INSTRUCTIONS FOR THE TASK:
According to the housing market post below, for at least how many years must a residential property bought in the next 2 years be held under the blogger's plan to eliminate future capital gains taxes on it?

*** GIVEN PASSAGE ***

Archive for August 15th, 2011

Unleashing private capital to stabilize the housing market …

August 15, 2011

For a couple of years (literally), I’ve been blogging that the key to stabilizing the housing market is incentivizing private capital (i.e. investors) to buy up distressed properties and rent them.

Finally, I found somebody who’s thinking on the same track.

Daniel Indiviglio of the Atlantic agrees that “Investors Can Fix the Housing Market”.

He says to “Stop Trying to Prevent Foreclosures — Mortgage Modifications Aren’t Working” and to “Ignore Consumers — They Can’t Fix This Problem”

The first point is a gimme.

Regarding consumers inability to fix the problem, he argues:

Remember that home buying credit?

Yeah, it didn’t work out so well. Home sales rose for about a year, then they plummeted and prices began to fall again.

The problem is that consumers aren’t in any position to fix the problem, so you just pulled forward a little bit of future demand.

Most people who can qualify for and afford to own a home already have one at this point.

To clear out housing inventory, you’ll need to rely on people who have cash to spend. Most Americans don’t.

The essence of his answer: make real estate investment tax-free for the next couple of years.

I agree.

To refresh your memory, here’s my plan.

  1. Eliminate future capital gains taxes on any residential property bought in the next 2 years, and held for at least 3 years.
  2. Allow investors (i.e. landlords) who rent the properties to depreciate the properties on an aggressively accelerated basis (i.e. say, 5 years),
  3. Allow any excess tax losses from renting to be applied to ordinary income.

*** RECORDS PROVIDED ***

Calculations on SnCu3 (P6_3/mmc, hexagonal) ((11-20)-plane biaxial strain: +3%, cell clamped out of plane) with LDA yield a calculated band gap of 0.00 eV. In experiments on unstrained SnCu3 (Cmcm), the band gap is 0 eV (metallic, no gap).

Calculations on CdZn2Rh6Ba3 (C2/m, monoclinic) with HISS yield a calculated band gap of 0.00 eV.

Calculations on cadmium diarsenide (I4_122, tetragonal) with PET-MAD-S 1.6 (machine-learned potential) yield a mean lattice thermal conductivity at 300 K of 3.109 W/(m K), a lattice thermal conductivity across the c axis at 300 K of 2.472 W/(m K), a lattice thermal conductivity along the c axis at 300 K of 4.384 W/(m K) and a mean lattice thermal conductivity at 300 K with a single isotope of each element of 3.128 W/(m K).

Calculations on Sn2Ir2Mg (P-3m1, trigonal) with MACE-MPA-0 (machine-learned potential) yield an energy of formation of -0.33 eV per atom.

Calculations on TeP2O6F2 (P-3, trigonal) ((0001)-plane biaxial strain: +1%) with r2SCANh yield a calculated band gap of 4.94 eV.

With PBEsol, we obtain for ordered Mg0.25Hg0.25Zn0.5Te (R3m, rhombohedral) (remark: doubtful: two programs disagree under PBEsol) a lattice thermal conductivity along the c axis at 300 K of 0.983 W/(m K).

Calculations on VTiTa3N5 (P3m1, trigonal) with MACE-MPA-0 (machine-learned potential) yield a shear modulus (Hill average) of 116.9 GPa, a Young's modulus (Hill average) of 310.7 GPa, an elastic constant C11 of 562.1 GPa, an elastic constant C12 of 211.2 GPa, an elastic constant C13 of 138.7 GPa and an elastic constant C33 of 624.8 GPa.

Calculations on MnBaKCsBr6 (P3m1, trigonal) with SCAN+rVV10 yield a net moment of 0.50 μB per atom.

With r2SCAN, we obtain for HZnOF (Pnma, orthorhombic) (under +4.5% shear between [100] and [010]) (remark: without LO-TO splitting) a top optical phonon of 3688 cm⁻¹.

Calculations on cubic perovskite NbCaO3 (Pm-3m, cubic) with HSE06 yield a lowest optical phonon at the zone centre (negative if imaginary) of -82.43 cm⁻¹.

Calculations on Pd2ScZn2 (C2/m, monoclinic) with PET-MAD-S 1.6 (machine-learned potential) (remark: doubtful: the cell is unstable against strain in DFT) yield a bulk modulus of 86 GPa.

With PBEsol, we obtain for calcite-type gallium orthoborate (under uniaxial strain of -1.6% in the [0001] direction) an energy relative to the unstrained cell of 1.779 meV/atom and a uniaxial stress, positive in tension of -3.777 GPa.

Calculations on ScYLa2O8 (Cm, monoclinic) with LDA (remark: doubtful) yield a mean electron mass of 3.31 electron masses.

With B3LYP, we obtain for Cu2HgSnTe4 (I-42m) a calculated smallest direct gap of 0.618 eV.

Calculations on CsScGeBr6 (P312) (at 2 GPa) with SevenNet-0 (machine-learned potential) yield a volume of 34.8 Å³ per atom.

With r2SCAN+SOC, we obtain for Mo4Si2CN (P-3m1, trigonal) an energy of formation of -0.11 eV per atom.

Calculations on ScLiK2I2Br4 (I4/m, tetragonal) ((110)-plane biaxial strain: +1.5%) with r2SCAN+rVV10 yield a calculated band gap of 3.24 eV.

With HSE06, we obtain for InAu2Pd (P4/mmm, tetragonal) (remark: doubtful: it includes the strain energy of another functional's geometry) an energy of formation of -0.38 eV per atom.

With PBEsol, we obtain for In4Al4PAs7 (R3m) a volume of 25.1 Å³ per atom.

Calculations on BiLi2NaI6 (R3, rhombohedral) ((0001)-plane biaxial strain: +1.5%) with PBEsol yield a lowest optical phonon at the zone centre (negative if imaginary) of 37.18 cm⁻¹, a mean electronic relative permittivity of 5.153, a long-wavelength refractive index (mean over directions) of 2.270 and a birefringence (extraordinary less ordinary index) of -0.025.

With GFN1-xTB (tight binding), we obtain for ordered In0.375Ga0.625P (R3m, rhombohedral) a volume of 23.6 Å³ per atom.

Calculations on Be2Ge2BiSb3 (C2, monoclinic) (keeping the Be2Si2BiSb3 lattice) with HISS yield a calculated smallest direct gap of 0.953 eV.

Calculations on Ni2ZrMg (P4/mmm, tetragonal) with GAM yield a lowest optical phonon at the zone centre (negative if imaginary) of 141.9 cm⁻¹.

With MACE-MPA-0+D3(BJ) (machine-learned potential), we obtain for AlIn2BAs4 (Amm2, orthorhombic) a lowest optical phonon at the zone centre (negative if imaginary) of 48.12 cm⁻¹.

With r2SCAN+D4, we obtain for CuNaC2 (P4/mmm, tetragonal) a volume of 16.8 Å³ per atom.

With PET-OMat-S (machine-learned potential), we obtain for PdRuSc2 (P4/mmm, tetragonal) a volume of 17.3 Å³ per atom.

With PET-OMAD-S (machine-learned potential), we obtain for zinc-blende magnesium selenide (F-43m, cubic) a volume of 26.2 Å³ per atom.

Calculations on MgHfAg4 (Cmmm) (at 3 GPa) with HSE06 (remark: without LO-TO splitting) yield a top optical phonon of 239 cm⁻¹.

With PBEsol, we obtain for RbMgBiBr6 (P312) an elastic constant C33 of 10.92 GPa, an elastic constant C44 of 5.46 GPa, a Poisson's ratio (Hill average) of 0.327, a longitudinal speed of sound in a polycrystal of 2.196 km/s, a transverse speed of sound in a polycrystal of 1.113 km/s and an elastic Debye temperature of 111.5 K.

Calculations on ordered In0.75Al0.25P0.75As0.25 (Amm2, orthorhombic) with HSE06 yield a calculated band gap of 1.68 eV.

With PET-OMat-S (machine-learned potential), we obtain for ordered ZrTiGe0.5Si0.5 (P4mm, tetragonal) ((001)-plane biaxial strain: +2%) a volume of 18.5 Å³ per atom.

With HSE06, we obtain for GaK4I5 (I4, tetragonal) (remark: doubtful: it includes the strain energy of another functional's geometry) an energy of formation of -1.43 eV per atom.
DFT results

CsSnIClBr (space group Pmmm), 3 + 3 superlattice | GGA-PBEsol (remark: doubtful: the k-mesh, or the interpolation on it, may be too coarse) | cell volume per atom: 39.4 Å³ per atom
iron cobalt nickel boride Fe₂CoNiB₄ (space group Pm), SL with (m, n) = (2, 2) | GGA-PBEsol | calculated band-gap energy: 0.00 eV
In3NPAs (space group P3m1) | GGA-PBEsol | cell volume per atom: 23.1 Å³ per atom
Ag-Au-Pd-Sn compound AgAuPdSn (space group Pmn2₁) | GGA-PBEsol | cell volume per atom: 17.3 Å³ per atom
cesium rubidium copper sulfide CsRbCu₂S₄ (space group C2/m), SL with (m, n) = (2, 2) | GGA-PBEsol (remark: doubtful) | harmonic mean of the directional hole effective masses: 3.123 m₀
SiGe (space group I-4m2), 3 + 3 superlattice | GFN1-xTB (tight binding) | calculated band-gap energy: 0.29 eV [measured: Si0.5Ge0.5 (alloy, amorphous): optical gap 1.43 eV (film, hydrogenated a-Si,Ge:H, about 50 at.% Ge, magnetron sputtered, Tauc plot)]
CuGaO2 (space group P3m1) | MACE-MPA-0 (machine-learned potential) | VRH shear modulus G: 15.88 GPa | VRH-averaged elastic modulus E: 41.98 GPa | elastic constant C11: 100.8 GPa | elastic constant C12: 55.99 GPa | elastic constant C13: 15.14 GPa | elastic constant C33: 39.22 GPa
Mo-Ir compound Mo₃Ir (space group Pm3̄n) | GGA-PBE | calculated density: 12.82 g/cm^3 | average nearest-neighbour interatomic distance: 2.569 angstrom | cell parameter a: 4.991 angstrom | mean nearest-neighbour (NN) distance of iridium for a coordination number of 12: 2.790 angstrom [measured: a = 4.972 Å (Cr3Si type)]
CsRbCa2Y2Te6 (space group Amm2), 1 + 1 superlattice | MACE-MPA-0 (machine-learned potential) | VRH shear modulus G: 7.94 GPa | VRH-averaged elastic modulus E: 20.40 GPa | maximum phonon frequency at Γ (simulation cell): 227.5 cm⁻¹ | νH: 0.285 | longitudinal sound speed in the polycrystalline material: 2.501 km s⁻¹ | transverse acoustic velocity vT in polycrystalline form: 1.371 km s⁻¹
Fe-Ru-Co-Ni compound FeRuCo₂Ni₂ (space group Pc), SL with (m, n) = (2, 2) | MACE-MPA-0 (machine-learned potential) | B0: 188 GPa
Li2TaNbO6 (space group R3), 1 + 1 superlattice | PET-OMat-S+D3(BJ) (machine-learned potential) | cell volume per atom: 10.6 Å³ per atom
Cd₃STe₂ (space group Imm2) | GGA-PBEsol | cell volume per atom: 30.8 Å³ per atom
Cr2Se2Te, sheet | HSE | calculated band-gap energy: 0.53 eV
GePbSiSn (space group P4̄m2), SL with (m, n) = (4, 4) | GGA-PBEsol | ΔEf: 0.22 eV per atom
Ge2SnSiO8 (space group P1), 2 + 2 superlattice | MACE-MPA-0 (machine-learned potential) | cell volume per atom: 17.2 Å³ per atom
ZrAsBr, sheet, two layers, turned 180°, As over As | HSE06@PBE | calculated band-gap energy: 1.49 eV
MgSc2O4 (space group I4/mmm) | GGA-PBEsol | conduction-band effective mass: 0.80 m₀
scandium aluminum gallium nitride Sc₂AlGaN₄ (space group P3m1), SL with (m, n) = (1, 1) | PET-OMAD-S (machine-learned potential) | ΔEf: -1.34 eV per atom
MoSe₂Te₂V (space group P3m1) | r²SCAN | calculated band-gap energy: 0.00 eV
Ce₂I₂Te, freestanding sheet, bilayer, parallel stacking, I over Ce | PBE+D3(BJ) | cell parameter a: 4.350 angstrom | average nearest-neighbour interatomic distance: 3.145 angstrom | separation of the outermost nuclei along the surface normal: 18.63 angstrom | centre-to-centre interlayer spacing: 10.96 angstrom
lead hafnate (space group P4mm) | SevenNet-l3i5+D3(BJ) (machine-learned potential) | ΔEf: -2.63 eV per atom
SnSeTe, sheet | LDA (VWN) | density of states within about 0.2 eV of the Fermi energy: 0.434 states/eV per atom
GaS, sheet, two layers, parallel, S over S | DFT-LDA | electron affinity χ: 4.08 eV
iron(II) bromide, freestanding sheet | GGA-PBE | calculated band-gap energy: 0.00 eV
BiS₄SbSn, freestanding sheet, bilayer, parallel stacking, S over Sb | PBE0@PBE (remark: doubtful) | electron affinity χ: 4.77 eV
Cr₂S₂Se, freestanding sheet, double layer, interlayer rotation 180°, S at the Cr top site | DFT-LDA | work function φ: 5.22 eV
titanium platinum germanide TiPtGe₂ (space group Pmn2₁) | optB88-vdW | density of states within about 0.4 eV of the Fermi energy: 0.500 states/eV per atom
SSeSn, freestanding sheet, bilayer, 0° twist, S atop S | PBE+D3(BJ) | cell parameter a: 3.744 angstrom | average nearest-neighbour interatomic distance: 2.639 angstrom | separation of the outermost nuclei along the surface normal: 8.993 angstrom | centre-to-centre interlayer spacing: 5.917 angstrom
PbSnSTe (space group P4/mmm) | DFT-LDA | ΔEf: -0.33 eV per atom
W-Co-Al compound WCo₂Al (space group P4/mmm) | GGA-PBE | cell volume per atom: 12.7 Å³ per atom
Al2SbAs (space group P-4m2), 1 + 1 superlattice | RPBE+D3(BJ) | harmonic mean of the directional hole effective masses: 0.186 m₀
OSZr₂ (space group P6̄m2) | MACE-MPA-0+D3(BJ) (machine-learned potential) | ΔEf: -1.94 eV per atom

***

EXPECTED OUTPUT:
At least 3 years.